On Feb. 19, Hayden Williams — a representative of a group that provides training for conservative campus groups — was assaulted by Zachary Greenberg, an Oakland resident, at the University of California, Berkeley. Though, according to the New York Times, neither man was a student at the university, free speech on college campuses is often a popular topic in the news, and the recent event that unfolded at the U.C. Berkeley has once again brought it to the attention of the American media.
President Trump used this altercation as a catalyst to announce his plans for an executive order that attempts to protect free speech on college campuses. Trump claimed that the executive order would withhold federal funding from universities that do not protect free speech.
While free speech is certainly a part of the constitution that must be respected, the executive order suggested by Trump is both unnecessary and counterproductive.
The proposed executive order would affect both public and private universities, including the University. According to the Office of the Dean for Research, “Most of [Princeton] University’s research funding comes from federal agencies, with companies, foundations, and other private entities becoming increasingly important sources of support.” If President Trump were to sign his proposed executive order, the University would be just one of many affected American universities.
The vague executive order suggested by Trump is unnecessary. The first amendment already guarantees free speech at public universities and private universities, by nature, should not be under government control. According to the Foundation for Individual Rights in Education (FIRE), most private universities pride themselves in supporting free speech, yet “if a private college wishes to place a particular set of moral, philosophical, or religious teachings above a commitment to free expression, it has every right to do so.”
Private universities are allowed to have their own rules when it comes to freedom of expression. Students are free to decide which college they want to attend; it is up to individual students to choose a university where freedom of expression is practiced according to their preferences.
Public universities, on the other hand, are subject to government control and therefore already must follow national freedom of speech laws. An executive order on the freedom of expression would be redundant legislation that, in reality, is just an attempt by Trump to please his conservative supporters.
Trump’s declaration of his plan to sign the executive order is incredibly vague and clearly just an unwise reaction to the assault of a Trump supporter. When describing the executive order, Trump said, “If they want our dollars, and we give it to them by the billions, they’ve got to allow people like Hayden and many great young people, and old people, to speak.”
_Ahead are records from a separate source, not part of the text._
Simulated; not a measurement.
{"formula": "PuSe2Cl4", "space_group": "P-1", "property": "orbital make-up of the electronic states", "method": {"name": "r²SCAN+rVV10, with Löwdin's projections of the states", "program": "our DFT code", "known_error": "In our tests on 61 crystals, our DFT code and VASP agreed within 0.05 eV on a centre and 1 point on a share nine times in ten, but another choice of orbitals often changes a share by 10 to 60% of itself, and typically moves a centre by 0.1 eV, or by 0.3 for an early metal's d and 0.7 for a metal's p."}, "notes": ["Our DFT code projects the states on free atoms' orbitals, made orthogonal by Löwdin's method, and our own script averages over energy, so counts and shares are approximate.", "A shell's centre is the mean energy of the middle 80% of its filled states, over all its element's atoms, and its marks are the means around their 10% and 90% points. Its count includes its share of the bonds, so a formally empty shell has one too.", "Energies are from the Fermi level, and states are counted down to −12 eV, or −17 for Pu 6d, Se 4p and Cl 3p. A shell may have gaps between its marks, so its centre is a mean and needn't be a level. Weight in a distant band can pull a mark far out, and the centre too.", "In reality the 5f states of Pu are much changed by spin–orbit coupling and by correlation, which are left out, so their figures are only a rough guide.", "Densities of states are of both spins, and are converged to about 5%, except beside narrow peaks and in dips. Those at the Fermi level are averaged over about 0.1 eV, so beside a steep edge they take in its tail.", "The rest of the states lies in shells that aren't named, such as most elements' outer s, or in no orbital, as between the atoms. Most metals' empty p shells aren't projected on, so their neighbours' counts and shares take in part of that weight.", "The d shell of Pu is wide enough to take in part of the neighbours' states, so its weight in the filled states and at the Fermi level can be too high.", "These states are calculated without spin–orbit coupling, which would split Se 4p.", "The remaining notes are on the crystal's structure and ground state.", "A partly filled 5f shell has several states in r²SCAN, and a calculation can end in one that is up to 0.1 eV per atom above the lowest, with another gap and another ranking of the magnetic orders.", "r²SCAN+rVV10 can give a metal moments that are too large, or that the real one lacks, and can choose the wrong order."], "caution": "The crystal's structure or ground state is in some doubt; see the notes after the results.", "structure": {"cell": {"a": 3.923, "b": 6.928, "c": 8.039, "alpha": 86.14, "beta": 77.74, "gamma": 90.96}, "sites": [["Pu", "1a", 0, 0, 0], ["Se", "2i", 0.2571, 0.4043, 0.4858], ["Cl", "2i", 0.1735, 0.9141, 0.6897], ["Cl", "2i", 0.4613, 0.7402, 0.0708]], "relaxed_in": "r²SCAN+rVV10", "starting_structure": "a calculated one from the Alexandria database"}, "values": {"filled_shells": {"Pu 6d": {"electrons_per_atom": 2.0, "centre_eV": null, "lower_mark_eV": null, "upper_mark_eV": -2.7}, "Pu 5f": {"electrons_per_atom": 4.9, "centre_eV": -1.61, "lower_mark_eV": -3.2, "upper_mark_eV": -0.7}, "Se 4p": {"electrons_per_atom": 3.9, "centre_eV": -3.29, "lower_mark_eV": null, "upper_mark_eV": -0.7}, "Cl 3p": {"electrons_per_atom": 5.3, "centre_eV": -3.16, "lower_mark_eV": -4.4, "upper_mark_eV": -1.9}}, "states_at_the_fermi_level_per_eV_per_atom": 0.81, "mean_states_per_eV_per_atom_in_ranges_from_the_fermi_level": {"−1.5 to 0 eV": 0.54, "−0.3 to 0 eV": 0.36, "0 to 0.3 eV": 0.52, "0 to 1.5 eV": 0.39}, "shares_at_the_fermi_level_percent": {"Pu 5f": 67, "Se 4p": 25, "Cl 3p": 5, "Pu 6d": 1, "the rest": 2}, "states_at_the_fermi_level_per_eV_per_atom_of_its_element": {"Pu 6d": 0.034, "Pu 5f": 3.77, "Se 4p": 0.72, "Cl 3p": 0.072}}, "ground_state": {"method": "r²SCAN+rVV10", "program": "our DFT code", "energy_above_hull_meV_per_atom": 135, "magnetic_order": "ferromagnetic", "kind_of_order_is_decided_in_this_method": false}, "notes_on_the_results": {"notes": ["Part of Pu 6d lies far down, among the s bands, which pull its lower mark down to −15.6 eV, and can pull its centre too, which comes out at −6.35 eV, so neither is given as a value.", "Part of Se 4p lies far down, among the s bands, which pull its lower mark down to −7.4 eV, so that isn't given as a value.", "Within 1.5 eV of the Fermi level the density of states, per eV and atom and averaged over about 0.1 eV, is highest (1.15) at −1.20 eV. It stays above half of that from −1.53 to −0.93 eV, which reaches beyond those 1.5 eV. Within 1.5 eV of the Fermi level it is lowest (0.054) at +1.20 eV.", "The remaining notes are on the crystal's structure and ground state.", "Started from a learned potential's guess instead, DFT relaxes the crystal into another form, with space group P-1 and 28.61 Å³ per atom, which is 25 meV per atom lower, and which the energy above the hull doesn't count.", "The ground state's moments on plutonium are the spins alone, without the orbital moments that spin–orbit coupling brings. The real moments on plutonium, and their order, may be quite different, or they may vanish.", "The magnetic order is undecided, since the lowest states are too close to rank with confidence.", "r²SCAN puts the filled 5f levels of plutonium too high and the empty ones too low, which can close a gap, and then makes its magnetic order unreliable. Such salts are usually insulators, so the real crystal may well have a gap."]}, "run_times": {"this_property": ["Our DFT code, r²SCAN+rVV10 single point with density of states, 2 runs (7 atoms, 1,530-point k-mesh for the density of states, spin-polarised): 3.1 min (225 k-points) and 5.9 min (784 k-points) on 16 vCPUs (Intel Xeon)."]}}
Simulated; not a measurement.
{"formula": "Sn2S3", "space_group": "Pnma", "property": "relaxed structure and ground state", "method": {"name": "r²SCANh", "program": "dft", "in_general": "The crystal is relaxed with density functional theory in a plane-wave PAW code, using r²SCANh, a hybrid of r²SCAN with a tenth of exact exchange, with spin. DFT starts from a learned potential's guess (PET-MAD or PET-OMat) where that lies near the starting structure, and from the starting structure too where the guess goes far. A few collinear magnetic orders are tried wherever a moment survives, and the relaxation keeps the starting symmetry unless such an order lowers it. All this is at 0 K, for perfectly ordered crystals, without zero-point energy, spin–orbit coupling, a Hubbard U or long-range dispersion forces. Here r²SCAN relaxes each crystal first and searches its magnetic orders. r²SCANh then relaxes it again on a coarser k-mesh, and its energy is corrected to the usual mesh by the change that r²SCAN shows between the two. That leaves an error of about 2 meV per atom in an insulator, and up to 20 in a metal. Where both functionals give a crystal no moments and a gap of over 0.15 eV, and r²SCAN shows that the coarser mesh displaces its structure, that is corrected in the same way."}, "structure": {"cell": {"a": 9.166, "b": 3.747, "c": 14.485}, "sites": [["Sn", "4c", 0.036, 0.25, 0.1653], ["Sn", "4c", 0.1576, 0.25, 0.5512], ["S", "4c", 0.0217, 0.25, 0.3967], ["S", "4c", 0.17, 0.25, 0.9995], ["S", "4c", 0.2761, 0.25, 0.7077]], "relaxed_in": "r²SCANh", "starting_structure": "a measured one from the Crystallography Open Database", "before_relaxation": {"space_group": "Pnma", "cell": {"a": 8.878, "b": 3.751, "c": 14.02}, "sites": [["Sn", "4c", 0.0149, 0.25, 0.1694], ["Sn", "4c", 0.1649, 0.25, 0.552], ["S", "4c", 0.0195, 0.25, 0.3936], ["S", "4c", 0.1612, 0.25, 0.9952], ["S", "4c", 0.2863, 0.25, 0.7125]]}}, "values": {"volume_Å3_per_atom": 24.88, "density_g_per_cm3": 4.45, "formation_energy_eV_per_atom": -0.486, "band_gap_eV": 1.56, "least_direct_gap_eV": 1.66, "magnetic_order": "none"}, "measured": ["Measured at an unlisted temperature: a = 8.878 Å, b = 3.751 Å and c = 14.020 Å (Kniep et al., Acta Crystallographica B, 1982; COD 9011236). The relaxed volume is 6.5% larger. In the measured cell, the relaxed fractional coordinates put every atom within 0.20 Å of its measured place."], "notes_on_the_results": {"notes": ["Relaxed Sn₂S₃: space group Pnma, 20 atoms in the primitive cell, 24.88 Å³ per atom, 4.45 g/cm³", "Neighbours: Sn1 has 3 S (2 at 2.62 and 1 at 2.70 Å) [SnS₃ trigonal pyramid]. Sn2 has 6 S (1 at 2.51, 3 at 2.56 and 2 at 2.60 Å) [SnS₆ octahedron, angles 87 to 94°]. S1 has 3 Sn (1 at 2.56 and 2 at 2.60 Å). S2 has 3 Sn (2 at 2.56 and 1 at 2.70 Å). S3 has 3 Sn (1 at 2.51 and 2 at 2.62 Å). The shortest Sn–Sn distance is 3.75 Å.", "The strongest bonds, judged by their lengths, form chains, and the shortest contact between those is Sn–S at 3.35 Å.", "Formation energy: −0.486 eV per atom, from grey Sn (space group Fd-3m) and orthorhombic S₈ (space group Fddd).", "Magnetism: no moments.", "r²SCAN had relaxed the crystal to 24.89 Å³ per atom.", "Band gap (r²SCANh): 1.56 eV, indirect, from a point near k = (0.13, 0, 0) to the zone-boundary point k = (0.5, 0, 0.5). The least direct gap is 1.66 eV, at a point near k = (0.13, 0, 0.33). On this structure r²SCAN's gap is 1.07 eV, and its least direct gap is 1.17 eV. Here k is in the reciprocal axes of the conventional cell."]}, "run_times": {"this_calculation": ["r²SCAN single point, 2 runs (20 atoms): 9 s (12 k-points) and 13 s (20 k-points, spin-polarised) on 4 vCPUs.", "r²SCAN single point (20 atoms, 96 k-points): 18 s on 16 vCPUs (Intel Xeon).", "r²SCAN relaxation, 2 runs (20 atoms): 8 s (20 k-points, 8 steps) and 10 s (84 k-points, 2 steps) on 16 vCPUs.", "r²SCANh relaxation (20 atoms, 12 k-points, 6 steps): 55 s on 16 vCPUs (AMD EPYC).", "r²SCAN single point with band energies, 2 runs (20 atoms, 20 k-points): 11 s (bands at 93 k-points) and 13 s (bands at 80 k-points) on 16 vCPUs.", "r²SCANh single point with band energies (20 atoms, 32 k-points, bands at 4 k-points): 24 s on 32 vCPUs (AMD EPYC).", "Together these used 45 vCPU-minutes."]}}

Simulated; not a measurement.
{"formula": "Cu3Sc2(SeO3)6", "space_group": "P2_1/c", "property": "relaxed structure and formation energy", "method": {"name": "r²SCAN+U (U = 3 eV on Cu)", "program": "dft", "known_error": "On oxides, oxysalts and halides of mono- and divalent Cu in our tests, each left out of the fit of its elements' energies, it missed measured formation enthalpies by 0.02 eV per atom on average. Its competing phases and elements may have used any of our builds. Put on one zero, their energies agreed within 0.13 meV per atom in nine of ten, but about one magnetic run in fifty ended in another state."}, "notes": ["A learned potential took the relaxation's first steps, and DFT finished it. No distortion of lower symmetry was looked for, except any that an order of spins or orbitals brings, so the crystal may be unstable against one.", "The hull is built from a list of measured and predicted phases of these elements, in the same method. Most of those were relaxed by a learned potential and then loosely by DFT, which in a few left the potential's cell as it was.", "The energies of the metals with a U, and of O₂, F₂ and Cl₂, each have a shift that is fitted to measured formation enthalpies.", "A label such as Cu1 counts that element's sites, in the structure's order.", "Our list of phases has no other structure of this formula, so none was compared.", "Its gap is called direct or indirect in the zone of the magnetic cell, which is twice as large as the crystal's primitive cell and folds its bands.", "In our tests on ten oxides and oxychlorides of divalent Cu, the gap in r²SCAN with a U missed measured ones by 0.4 eV on average, and was from 1.0 too narrow to 0.4 too wide.", "r²SCAN+U can choose the wrong magnetic order, or give one to a crystal that really has none."], "caution": "Some of these results are doubtful; see the notes after them.", "values": {"formation_energy_eV_per_atom": -1.438, "energy_above_hull_meV_per_atom": 0, "band_gap_eV": 1.89, "gap_is_direct": true, "least_direct_gap_eV": 1.89, "density_g_per_cm3": 4.18, "volume_Å3_per_atom": 14.28, "magnetic_order": "antiferromagnetic", "kind_of_order_is_decided_in_this_method": true, "net_moment_μB_per_formula_unit": 0.0, "dimensions_of_bonding": 3, "is_polar": false, "nearest_neighbours_Å": {"Se–O": 1.67, "Cu–O": 1.92, "Sc–O": 2.05}, "neighbours": {"Cu1": "4 O at 1.97 Å [CuO₄ square]", "Cu2": "5 O (4 at 1.92 to 1.99 and 1 at 2.27 Å)", "Sc": "6 O at 2.05 to 2.23 Å [ScO₆ octahedron, angles 83 to 97°]", "Se1, Se2 and Se3": "3 O at 1.67 to 1.75 Å [SeO₃ trigonal pyramid]", "O1, O2, O7 and O8": "1 Se at 1.67 to 1.70 Å and 1 Sc at 2.05 to 2.12 Å (Se–O–Sc 124 to 135°)", "O3": "1 Se at 1.75 Å, 1 Cu at 1.97 Å (Se–O–Cu 126°) and 1 Sc at 2.23 Å", "O4 and O5": "1 Se at 1.73 Å and 2 Cu at 1.96 to 1.99 Å", "O6": "1 Se at 1.70 Å and 1 Cu at 1.92 Å (Se–O–Cu 134°)", "O9": "1 Se at 1.71 Å, 1 Sc at 2.15 Å and 1 Cu at 2.27 Å"}, "shortest_distances_of_other_pairs_Å": {"Cu–Cu": 3.08, "Cu–Sc": 3.53}, "lowest_mixture_of_other_formulas": [{"formula": "CuSeO3", "space_group": "Pbca", "share_of_atoms": 0.517, "formation_energy_eV_per_atom": -0.882, "structure_is_from": "the Materials Project"}, {"formula": "Sc2(SeO3)3", "space_group": "P6_3/m", "share_of_atoms": 0.483, "formation_energy_eV_per_atom": -2.033, "structure_is_from": "the Materials Project"}], "energy_above_that_mixture_meV_per_atom": -1}, "structure": {"cell": {"a": 5.532, "b": 19.448, "c": 9.285, "beta": 124}, "sites": [["Cu", "2a", 0, 0, 0], ["Cu", "4e", 0.2922, 0.0112, 0.676], ["Sc", "4e", 0.2715, 0.1539, 0.2416], ["Se", "4e", 0.0283, 0.7202, 0.052], ["Se", "4e", 0.2338, 0.5911, 0.8543], ["Se", "4e", 0.4283, 0.613, 0.4774], ["O", "4e", 0.0113, 0.7103, 0.2284], ["O", "4e", 0.0658, 0.1958, 0.9935], ["O", "4e", 0.0864, 0.5766, 0.3959], ["O", "4e", 0.124, 0.5365, 0.9542], ["O", "4e", 0.2956, 0.5332, 0.7365], ["O", "4e", 0.3327, 0.0554, 0.8732], ["O", "4e", 0.3943, 0.7237, 0.1471], ["O", "4e", 0.4198, 0.1043, 0.4805], ["O", "4e", 0.4771, 0.5901, 0.3169]], "relaxed_in": "r²SCAN+U (U = 3 eV on Cu)", "before_relaxation": {"source": "a guess, made by putting other elements into another crystal's structure, and relaxing or resizing it with learned potentials", "space_group": "P2_1/c", "cell": {"a": 5.562, "b": 19.447, "c": 9.311, "beta": 123.94}, "sites": [["Cu", "2a", 0, 0, 0], ["Cu", "4e", 0.2964, 0.0134, 0.6747], ["Sc", "4e", 0.2734, 0.1547, 0.2378], ["Se", "4e", 0.0402, 0.7205, 0.0597], ["Se", "4e", 0.2264, 0.5889, 0.8525], ["Se", "4e", 0.4233, 0.6137, 0.4785], ["O", "4e", 0.0071, 0.7105, 0.23], ["O", "4e", 0.0627, 0.1959, 0.9901], ["O", "4e", 0.083, 0.5767, 0.3969], ["O", "4e", 0.1212, 0.5299, 0.9491], ["O", "4e", 0.3009, 0.5326, 0.7357], ["O", "4e", 0.3376, 0.0555, 0.873], ["O", "4e", 0.4057, 0.7275, 0.1635], ["O", "4e", 0.4357, 0.1061, 0.4809], ["O", "4e", 0.4698, 0.5919, 0.3175]]}}, "notes_on_the_results": {"notes": ["Through its 4 O, Cu1 shares corners with 2 Cu (Cu–O–Cu 116°), 2 Sc and 4 Se. Through its 5 O, Cu2 shares an edge with 1 Cu, and corners with 1 Cu (Cu–O–Cu 116°), 1 Sc and 5 Se. Through its 6 O, Sc shares corners with 2 Cu and 6 Se. Through its 3 O, Se1 shares corners with 3 Sc. Through its 3 O, Se2 shares corners with 4 Cu and 1 Sc. Through its 3 O, Se3 shares corners with 3 Cu and 2 Sc.", "The formation energy is relative to Cu's fitted energy, hcp Sc (ferromagnetic in r²SCAN, unlike the real metal; the moments lower that metal by about 40 meV per Sc atom), trigonal Se and O₂'s fitted energy.", "The relaxed crystal is itself among the listed phases, one built by analogy with a form of Cu₃In₂Se₆O₁₈.", "Occupations of the d shells' natural orbitals, out of 1 for each spin, with U = 3 eV on Cu: Cu1, majority 1.00 × 2, 0.99 × 3 and minority 1.00 × 2, 0.99 × 2, 0.32; Cu2, majority 1.00 × 2, 0.99 × 3 and minority 1.00 × 2, 0.99 × 2, 0.30.", "The electrons with a U may settle in several states, and this is the lowest that a search found in this cell."]}, "run_times": {"relaxation_and_ground_state": ["The learned potential PET-MAD, first guess at the structure, which DFT may not use (58 atoms): 19 s on 4 vCPUs (AMD EPYC).", "r²SCAN+U single point, 30 runs: from 15 s (58 atoms, 12 k-points, light settings) to 9.5 min (116 atoms, 24 k-points, spin-polarised) on 16 vCPUs, summing to 48 min.", "r²SCAN+U search for the lowest filling of the orbitals, 2 runs (spin-polarised, light settings): 6.7 min (116 atoms, 4 k-points) and 7.7 min (58 atoms, 6 k-points) on 16 vCPUs (Intel Xeon).", "r²SCAN+U relaxation, 3 runs (spin-polarised): from 82 s (116 atoms, 6 k-points, 6 steps) to 97 s (58 atoms, 12 k-points, 6 steps) on 16 vCPUs, summing to 4.5 min.", "r²SCAN+U single point with band energies, 2 runs (116 atoms, 24 k-points, spin-polarised): 6.2 min (bands at 29 k-points) and 9.2 min (bands at 5 k-points) on 16 vCPUs.", "Together these used 22 vCPU-hours."]}}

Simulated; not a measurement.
{"formula": "V2MoSe6", "space_group": "C2/m", "property": "orbital make-up of the electronic states", "method": {"name": "r²SCAN+rVV10, with Löwdin's projections of the states", "program": "our DFT code", "known_error": "In our tests on 61 crystals, our DFT code and VASP agreed within 0.05 eV on a centre and 1 point on a share nine times in ten, but another choice of orbitals often changes a share by 10 to 60% of itself, and typically moves a centre by 0.1 eV, or by 0.3 for an early metal's d and 0.7 for a metal's p."}, "notes": ["Our DFT code projects the states on free atoms' orbitals, made orthogonal by Löwdin's method, and our own script averages over energy, so counts and shares are approximate.", "A shell's centre is the mean energy of the middle 80% of its filled states, over all its element's atoms, and its marks are the means around their 10% and 90% points. Its count includes its share of the bonds, so a formally empty shell has one too.", "Energies are from the Fermi level, and states are counted down to −17 eV. A shell may have gaps between its marks, so its centre is a mean and needn't be a level. Weight in a distant band can pull a mark far out, and the centre too.", "Densities of states are of both spins, and are converged to about 5%, except beside narrow peaks and in dips. Those at the Fermi level are averaged over about 0.1 eV, so beside a steep edge they take in its tail.", "The rest of the states lies in shells that aren't named, such as most elements' outer s, or in no orbital, as between the atoms. Most metals' empty p shells aren't projected on, so their neighbours' counts and shares take in part of that weight.", "These states are calculated without spin–orbit coupling, which would split Se 4p.", "The remaining notes are on the crystal's structure and ground state.", "r²SCAN+rVV10 can give a metal moments that are too large, or that the real one lacks, and can choose the wrong order."], "caution": "The crystal's structure or ground state is in some doubt; see the notes after the results.", "structure": {"cell": {"a": 16.064, "b": 3.321, "c": 7.506, "beta": 112.16}, "sites": [["V", "4i", 0.3472, 0, 0.6965], ["Mo", "2a", 0, 0, 0], ["Se", "4i", 0.1695, 0, 0.0803], ["Se", "4i", 0.1728, 0, 0.5663], ["Se", "4i", 0.4964, 0, 0.2551]], "relaxed_in": "r²SCAN+rVV10", "starting_structure": "a calculated one from the Alexandria database"}, "values": {"filled_shells": {"V 3d": {"electrons_per_atom": 3.8, "centre_eV": -2.37, "lower_mark_eV": -5.8, "upper_mark_eV": -0.5}, "Mo 4d": {"electrons_per_atom": 5.3, "centre_eV": -2.95, "lower_mark_eV": null, "upper_mark_eV": -0.5}, "Se 4p": {"electrons_per_atom": 4.3, "centre_eV": -3.31, "lower_mark_eV": -5.4, "upper_mark_eV": -1.2}}, "states_at_the_fermi_level_per_eV_per_atom": 0.18, "mean_states_per_eV_per_atom_in_ranges_from_the_fermi_level": {"−1.5 to 0 eV": 0.58, "−0.3 to 0 eV": 0.32, "0 to 0.3 eV": 0.31, "0 to 1.5 eV": 0.63}, "shares_at_the_fermi_level_percent": {"V 3d": 44, "Se 4p": 39, "Mo 4d": 15, "the rest": 3}, "states_at_the_fermi_level_per_eV_per_atom_of_its_element": {"V 3d": 0.36, "Mo 4d": 0.25, "Se 4p": 0.1}}, "ground_state": {"method": "r²SCAN+rVV10", "program": "our DFT code", "energy_above_hull_meV_per_atom": 85, "magnetic_order": "antiferromagnetic"}, "notes_on_the_results": {"notes": ["Part of Mo 4d lies far down, among the s bands, which pull its lower mark down to −7.3 eV, so that isn't given as a value.", "Within 1.5 eV of the Fermi level the density of states, per eV and atom and averaged over about 0.1 eV, is highest (0.91) at +0.45 eV. Within 1.5 eV of the Fermi level it is lowest (0.16) at −0.05 eV.", "The remaining notes are on the crystal's structure and ground state.", "The ground state's bands, in r²SCAN+rVV10, touch or overlap only slightly, and that functional can close a real gap."]}, "run_times": {"this_property": ["Our DFT code, r²SCAN+rVV10 single point with density of states (9 atoms, 605 k-points, 4,000-point k-mesh for the density of states, spin-polarised): 6.5 min on 16 vCPUs (AMD EPYC)."]}}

The specific incident that Trump used to justify the executive order did not even include any Berkeley students; both Hayden and his assailant were simply two men who happened to be on the Berkeley campus. Therefore, U.C. Berkeley does not have any real jurisdiction over these men. Regardless of the lack of connection to the university, Chancellor Carol Christ and Vice Chancellor for student affairs Stephen C. Sutton of U.C. Berkeley wrote to the campus community: “[Violence and harassment] is intolerable and has no place here. Our commitment to freedom of expression and belief is unwavering.”
While Republican groups argued that this response was too delayed, the university still responded to the incident and Zachary Greenberg has been charged with three felonies. Without any real reasoning, Trump is using this incident in an attempt to appeal to conservatives who feel that their freedom of expression is not being adequately protected on college campuses.
Not only is the proposed executive order superfluous, but it would actually hinder true freedom of expression.
It is unclear as to how exactly Trump plans to impartially determine which universities violate his rules against free speech and therefore would not receive federal funding. The United States already has a court system to deal with free speech on public college campuses, and private universities have their own mechanisms. Adding an executive order would only complicate already established procedures.
University of Chicago president Robert Zimmer, told the Observer that “a committee in Washington passing judgment on the speech policies and activities of educational institutions, judgments that may change according to who is in power and what policies they wish to promulgate, would be a profound threat to open discourse on campus.” Zimmer’s concerns are completely valid. College campuses are supposed to be centers for intellectual debate, and discussions on college campuses should not be mandated by whatever political party is in office.
Despite President Trump’s declared commitment to support the freedom of expression, his unjustified proposed executive order would actually threaten the free speech that he claims to value so dearly.